Anti doping legislations are tough

The FIM has recently announced that Lauris Daiders, a Sidecar Motocross passenger at World Championship level is provisionally suspended from the sport after failing an anti-doping test pending the FIM’s International Disciplinary Court deciding upon action.

Following this, we thought we’d take a quick look at doping in motorcycle racing, which is actually quite a rarity. Or at least, it’s a rarity that racers have been caught doping. The most famous case in the world of motorcycling has to be Noriyuki Haga, who missed out on the 2000 World Championship after testing positive for the banned substance, ephedrine. Although, Haga wasn’t really doping – ephedrine occurred naturally in a herbal supplement the Japanese racer had been taking. Intially, Haga was handed a one month ban with points from the South African races deducted however after appeal, the points from Race 1 were re-instated and the ban reduced to two weeks.
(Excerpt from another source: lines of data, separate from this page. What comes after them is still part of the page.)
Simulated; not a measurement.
{"formula": "Pt2AuB", "space_group": "R3m", "property": "relaxed structure and formation energy", "method": {"name": "r²SCAN", "program": "our DFT code", "known_error": "On alloys and other crystals with few anions or none in our tests, it missed measured formation enthalpies by 0.05 eV per atom and volumes by 1.5% on average. Its competing phases and elements may have used any of our builds. Put on one zero, their energies agreed within 0.13 meV per atom in nine of ten, but about one magnetic run in fifty ended in another state."}, "notes": ["A learned potential took the relaxation's first steps, and DFT finished it. No distortion of lower symmetry was looked for, except any that an order of spins or orbitals brings, so the crystal may be unstable against one.", "The values with spin–orbit coupling rest on a further run, with no atom moved. All the others leave it out. In our tests on six compounds, our DFT code and VASP differed by 0.01 eV per atom on average in the coupling's effect on the formation energy.", "The hull is built from a list of measured and predicted phases of these elements, in the same method. Most of those were relaxed by a learned potential and then loosely by DFT, which in a few left the potential's cell as it was.", "In our tests the cohesive energies of 22 transition metals missed by 0.4 eV per atom on average, and a compound carries its elements' errors in proportion.", "The states at the Fermi level are averaged over about 0.1 eV.", "A label such as Pt1 counts that element's sites, in the structure's order.", "The formation energy is relative to fcc Pt, fcc Au and α-rhombohedral B.", "Our list of phases has no other structure of this formula, so none was compared."], "structure": {"cell": {"a": 3.22, "c": 19.357}, "sites": [["Pt", "3a", 0, 0, 0], ["Pt", "3a", 0, 0, 0.2203], ["Au", "3a", 0, 0, 0.4435], ["B", "3a", 0, 0, 0.6114]], "relaxed_in": "r²SCAN", "before_relaxation": {"source": "a calculated one from the Alexandria database", "space_group": "R3m", "cell": {"a": 3.242, "c": 19.586}, "sites": [["Pt", "3a", 0, 0, 0], ["Pt", "3a", 0, 0, 0.2209], ["Au", "3a", 0, 0, 0.4439], ["B", "3a", 0, 0, 0.6116]]}}, "values": {"formation_energy_eV_per_atom": -0.114, "energy_above_hull_meV_per_atom": 100, "cohesive_energy_eV_per_atom": 5.36, "band_gap_eV": 0.0, "states_at_fermi_level_per_eV_per_atom": 0.28, "unenhanced_sommerfeld_coefficient_mJ_per_K2_per_mol_of_atoms": 0.65, "density_g_per_cm3": 17.14, "volume_Å3_per_atom": 14.49, "magnetic_order": "none", "formation_energy_with_spin_orbit_eV_per_atom": -0.085, "band_gap_with_spin_orbit_eV": 0.0, "states_at_fermi_level_with_spin_orbit_per_eV_per_atom": 0.27, "dimensions_of_bonding": 3, "is_polar": true, "nearest_neighbours_Å": {"Pt–B": 2.14, "Pt–Au": 2.83}, "neighbours": {"Pt1": "3 B at 2.14 Å, 3 Au at 2.83 Å and 3 Pt at 2.87 Å", "Pt2": "3 B at 2.17 Å, 3 Au at 2.83 Å and 3 Pt at 2.87 Å", "Au": "6 Pt at 2.83 Å and 6 Au at 3.22 Å", "B": "6 Pt (3 at 2.14 and 3 at 2.17 Å) [BPt₆ octahedron, angles 83 to 97°]"}, "lowest_mixture_of_other_formulas": [{"formula": "Pt2B", "space_group": "Pnnm", "share_of_atoms": 0.75, "formation_energy_eV_per_atom": -0.285, "structure_is_by_analogy": true}, {"formula": "Au", "share_of_atoms": 0.25}], "energy_above_that_mixture_meV_per_atom": 100}, "notes_on_the_results": {"notes": ["No lower state came from starting with parallel spins."]}, "run_times": {"relaxation_and_ground_state": ["The learned potential PET-MAD, first guess at the structure, which DFT may not use (4 atoms): 9 s on 4 vCPUs (Intel Xeon).", "Our DFT code, r²SCAN single point, 4 runs (4 atoms): from 8 s (578 k-points, light settings) to 14 s (578 k-points, spin-polarised, light settings) on 4 vCPUs (Intel Xeon), summing to 44 s.", "Our DFT code, r²SCAN relaxation (4 atoms, 722 k-points, 6 steps): 20 s on 4 vCPUs (Intel Xeon).", "Our DFT code, r²SCAN relaxation (4 atoms, 4,096 k-points, 6 steps): 16 s on 16 vCPUs (Intel Xeon).", "Our DFT code, r²SCAN single point with band energies (4 atoms, 800 k-points, bands at 396 k-points): 27 s on 4 vCPUs (Intel Xeon).", "Our DFT code, r²SCAN single point with density of states (4 atoms, 2,700 k-points): 28 s on 4 vCPUs (Intel Xeon).", "Our DFT code, r²SCAN+SOC single point with density of states (4 atoms, 2,700 k-points): 29 s on 16 vCPUs (Intel Xeon).", "Together these used 21 vCPU-minutes."]}}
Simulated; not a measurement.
{"formula": "Cs2Mg(SO4)2·6H2O", "space_group": "P2_1/c", "property": "relaxed structure and formation energy", "method": {"name": "r²SCAN", "program": "dft", "known_error": "On oxides and halides in our tests, it missed measured formation enthalpies by 0.07 eV per atom and volumes by 1% on average. Its competing phases and elements may have used one too. Put on one zero, their energies agreed within 0.13 meV per atom in nine of ten, but about one magnetic run in fifty ended in another state."}, "notes": ["The hull is built from a list of measured and predicted phases of these elements, in the same method. Most of those were relaxed by a learned potential and then loosely by DFT, which in a few left the potential's cell as it was.", "The formation energy leaves out zero-point energy, which matters with so much hydrogen.", "A label such as H1 counts that element's sites, in the structure's order.", "The formation energy is relative to bcc Cs, hcp Mg, H₂ molecules, orthorhombic S₈ and O₂ molecules.", "Our list of phases has no other structure of this formula, so none was compared.", "The gap in r²SCAN is typically 20 to 30% too narrow, by our tests."], "structure": {"cell": {"a": 6.36, "b": 12.817, "c": 9.302, "beta": 106.96}, "sites": [["Cs", "4e", 0.3529, 0.1445, 0.6299], ["Mg", "2a", 0, 0, 0], ["H", "4e", 0.019, 0.6827, 0.6515], ["H", "4e", 0.0754, 0.5963, 0.7748], ["H", "4e", 0.0866, 0.1291, 0.2357], ["H", "4e", 0.3181, 0.0988, 0.2123], ["H", "4e", 0.3117, 0.639, 0.5216], ["H", "4e", 0.3362, 0.561, 0.4009], ["S", "4e", 0.2598, 0.6461, 0.1033], ["O", "4e", 0.0033, 0.1084, 0.8315], ["O", "4e", 0.06, 0.6829, 0.141], ["O", "4e", 0.1605, 0.1083, 0.1616], ["O", "4e", 0.1973, 0.5803, 0.9671], ["O", "4e", 0.2909, 0.5652, 0.4927], ["O", "4e", 0.3899, 0.7371, 0.0806], ["O", "4e", 0.3981, 0.583, 0.2305]], "relaxed_in": "r²SCAN", "before_relaxation": {"source": "a measured one from the Crystallography Open Database", "space_group": "P2_1/c", "cell": {"a": 6.361, "b": 12.849, "c": 9.338, "beta": 107.07}, "sites": [["Cs", "4e", 0.3545, 0.1439, 0.6274], ["Mg", "2a", 0, 0, 0], ["H", "4e", 0.017, 0.672, 0.657], ["H", "4e", 0.049, 0.6, 0.743], ["H", "4e", 0.105, 0.126, 0.217], ["H", "4e", 0.279, 0.104, 0.207], ["H", "4e", 0.308, 0.625, 0.511], ["H", "4e", 0.34, 0.555, 0.421], ["S", "4e", 0.2592, 0.6472, 0.1033], ["O", "4e", 0.0073, 0.1077, 0.8333], ["O", "4e", 0.0603, 0.6837, 0.1398], ["O", "4e", 0.1607, 0.1068, 0.1618], ["O", "4e", 0.1974, 0.5834, 0.9674], ["O", "4e", 0.2912, 0.5649, 0.4934], ["O", "4e", 0.3912, 0.7371, 0.0831], ["O", "4e", 0.3943, 0.5832, 0.2283]]}}, "values": {"formation_energy_eV_per_atom": -1.499, "energy_above_hull_meV_per_atom": 0, "cohesive_energy_eV_per_atom": 3.98, "band_gap_eV": 5.78, "gap_is_direct": true, "least_direct_gap_eV": 5.78, "density_g_per_cm3": 2.7, "volume_Å3_per_atom": 11.7, "magnetic_order": "none", "dimensions_of_bonding": 3, "is_polar": false, "nearest_neighbours_Å": {"H–O": 0.98, "S–O": 1.48, "Mg–O": 2.05, "Cs–O": 3.05}, "neighbours": {"Cs": "10 O at 3.05 to 3.72 Å [1 more O at 3.90 Å]", "Mg": "6 O (2 at 2.05, 2 at 2.08 and 2 at 2.10 Å) [MgO₆ octahedron]", "H1, H2, H4 and H5": "1 O at 0.98 Å, facing 1 O at 1.71 to 1.75 Å (O–H···O 170 to 175°)", "H3 and H6": "1 O at 0.98 Å, facing 1 O at 1.76 to 1.81 Å (O–H···O 167 to 173°)", "S": "4 O (2 at 1.48 and 2 at 1.49 Å)", "O1, O3 and O5": "2 H at 0.98 Å (104 to 109° apart), 1 Mg at 2.05 to 2.10 Å and 1 Cs at 3.33 to 3.72 Å", "O2 and O7": "1 S at 1.49 Å and 1 Cs at 3.05 to 3.10 Å", "O4": "1 S at 1.48 Å and 3 Cs (1 at 3.27, 1 at 3.34 and 1 at 3.45 Å)", "O6": "1 S at 1.48 Å and 2 Cs at 3.11 and 3.13 Å"}, "shortest_distances_of_other_pairs_Å": {"Cs–S": 3.73}, "lowest_mixture_of_other_formulas": [{"formula": "MgSO4·7H2O", "space_group": "P2_12_12_1", "share_of_atoms": 0.726, "formation_energy_eV_per_atom": -1.298, "structure_is_from": "the Materials Project"}, {"formula": "Cs2SO4", "space_group": "Pnma", "share_of_atoms": 0.226, "formation_energy_eV_per_atom": -2.043, "structure_is_from": "the Materials Project"}, {"formula": "MgSO4·H2O", "space_group": "C2/c", "share_of_atoms": 0.048, "formation_energy_eV_per_atom": -1.797, "structure_is_from": "the Materials Project"}], "energy_above_that_mixture_meV_per_atom": -8}, "measured": ["Measured at an unlisted temperature: a = 6.361 Å, b = 12.849 Å, c = 9.338 Å and β = 107.07° (Zeitschrift für Kristallographie - New Crystal Structures 218, 409, 2003; COD 8100506). The relaxed volume is 0.6% smaller. In the measured cell, the relaxed fractional coordinates put every atom but H within 0.04 Å of its measured place, and every H within 0.30 Å. A measured place of H is often rough, above all where it was found with X-rays, which hardly see H and put it too near the atom that it is bonded to.", "Measured: density 2.676 g/cm³ (293 K).", "Measured: volume 11.77 Å³/atom (293 K, diffraction)."], "notes_on_the_results": {"notes": ["DFT reaches this structure both by itself and after a learned potential has taken the relaxation's first steps. No distortion of lower symmetry was looked for, except any that an order of spins or orbitals brings, so the crystal may be unstable against one.", "The relaxed crystal is itself among the listed phases, one from the Materials Project, and the Materials Project or the COD lists a sample in its space group.", "No moments survive from a start with parallel spins.", "The band gap is direct, at Γ. The valence bands are as high at a point near k = (0.28, 0.06, −0.33), to within 0.01 eV. Here k is in the reciprocal axes of the conventional cell."]}, "run_times": {"relaxation_and_ground_state": ["The learned potential PET-MAD, first guess at the structure, which DFT may not use (62 atoms): 26 s on 4 vCPUs (AMD EPYC).", "r²SCAN single point, 3 runs (62 atoms): from 14 s to 21 s (both of those: 12 k-points, spin-polarised) on 16 vCPUs (AMD EPYC), summing to 55 s.", "r²SCAN relaxation, 2 runs (62 atoms, 12 k-points): 20 s (7 steps) and 23 s (6 steps) on 16 vCPUs (AMD EPYC).", "r²SCAN single point with band energies, 2 runs (62 atoms, 12 k-points): 16 s (bands at 15 k-points) and 36 s (bands at 69 k-points) on 16 vCPUs (AMD EPYC).", "Together these used 42 vCPU-minutes."]}}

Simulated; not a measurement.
{"formula": "Mg2CrTaN4", "space_group": "P2/m", "property": "vacancy", "of": {"defect": "Mg vacancy", "site": ["Mg", "1e", 0.5, 0.5, 0], "charge": 0}, "method": {"name": "r²SCAN supercell, relaxed in a fixed cell", "program": "dft", "known_error": "In 25 pure metals the vacancy's energy was 0.3 eV from the measured one on average and up to 1.1 eV off, and five vacancies other than O's in compounds with a gap were 0.2 to 1.1 eV too low; no alloy or metallic compound was checked, and of magnetic compounds only two oxides, whose O vacancies were 0.3 and 0.9 eV too high."}, "notes": ["It is in an antiferromagnetic supercell of 96 atoms that repeats every 10.2 Å.", "In the compound the chemical potential of Mg is at most its element's, and wherever it is lower, the vacancy costs less by as much.", "Only the neutral defect was calculated, though in a crystal with a gap a charged one may cost less.", "An element's sites are numbered in the order in which the structure lists them.", "The values leave out spin–orbit coupling.", "The remaining notes are on the crystal's structure and ground state.", "r²SCAN can choose the wrong magnetic order, or give one to a crystal that really has none."], "caution": "Some of these results are doubtful; see the notes after them.", "values": {"formation_energy_with_its_atom_put_in_its_element_eV": 4.32, "the_same_with_no_atom_moved_eV": 5.38, "element_as": "hcp Mg (space group P6_3/mmc)", "change_of_net_moment_muB": 0.1}, "structure": {"cell": {"a": 5.195, "b": 3.048, "c": 5.323, "beta": 108.79}, "sites": [["Mg", "1a", 0, 0, 0], ["Mg", "1e", 0.5, 0.5, 0], ["Cr", "1f", 0, 0.5, 0.5], ["Ta", "1g", 0.5, 0, 0.5], ["N", "2m", 0.2465, 0, 0.7339], ["N", "2n", 0.2581, 0.5, 0.2669]], "relaxed_in": "r²SCAN", "starting_structure": "a calculated one from the Alexandria database"}, "ground_state": {"method": "r²SCAN", "program": "dft", "energy_above_hull_meV_per_atom": 0, "magnetic_order": "antiferromagnetic"}, "notes_on_the_results": {"notes": ["Of the sites that DFT relaxed, the cheapest is Mg2.", "Relaxing moves the nearest atoms: 6 N by 0.10 Å outwards on average.", "The crystal's gap in r²SCAN is 0.70 eV, and the vacancy leaves 2.0 holes in the valence band or near it. Electrons or holes crowd the band of so small a cell, and an estimate of that, 0.20 eV, has been taken off the energy. Even so, the vacancy's energy can lie 0.5 eV from a lone one's.", "Many real oxides, nitrides and halides trap a hole on one or two anions beside a cation's vacancy, and a functional without exact exchange tends to spread it. So such a vacancy's empty levels may lie much deeper in the gap, and nothing here shows that it is a shallow acceptor.", "A learned potential (PET-OMat) gave DFT its first guesses, and found no other low minimum by pushing the atoms around this vacancy. Eight further starting structures for DFT had a new bond between two of the vacancy's anions. Those gave no clearly lower form. Also relaxed: Mg1 from its first guess, 0.29 eV higher (its largest move is Ta's 0.13 Å); Mg1 from a starting structure with bonded anions, 0.40 eV higher (its largest move is Cr's 0.14 Å); Mg1 from a starting structure with bonded anions, 0.46 eV higher (its largest move is Cr's 0.31 Å and its shortest new contact is Cr–N at 1.69 Å); Mg2 from a starting structure with bonded anions, 3.06 eV higher; Mg1 from a starting structure with bonded anions, 3.21 eV higher.", "The remaining notes are on the crystal's structure and ground state.", "Without a U, the gap in r²SCAN of a compound with moments on an open d shell can be several times too narrow."]}, "run_times": {"this_property": ["The learned potential PET-OMat, relaxations of a supercell with a vacancy (95 atoms, 2 defect positions): 63 s on 16 vCPUs (AMD EPYC).", "r²SCAN relaxation in a fixed cell, 11 runs (12 k-points, spin-polarised): from 78 s (96 atoms, 5 steps) to 9.4 min (95 atoms, 15 steps) on 16 vCPUs, summing to 52 min.", "r²SCAN single point, 11 runs (spin-polarised): from 51 s (16 atoms, 270 k-points) to 2.6 min (95 atoms, 45 k-points) on 16 vCPUs (Intel Xeon), summing to 18 min.", "r²SCAN single point (16 atoms, 72 k-points, spin-polarised): 33 s on 4 vCPUs (Intel Xeon).", "Together these used 19 vCPU-hours.", "Its runs, timed or not, include those on the perfect crystal, but not any shared ones behind its element's energy."]}}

This was enough to see Haga out of the title fight.

Another famous case of doping in racing was Anthony Gobert, who ended up being kicked out of most series he’d raced in due to substance abuse, and not of the performance-enhancing kind, so perhaps an anomaly in regards to this topic…

More recently, Australian Moto2 rider, Anthony West was banned for one month after testing positive for Methylhexaneamine in late 2012.

Riders signed up to the World Anti-Doping Agency programme have to keep the agency informed of their whereabouts twenty-four-seven as they could be tested at any time, at any point in or out of the season.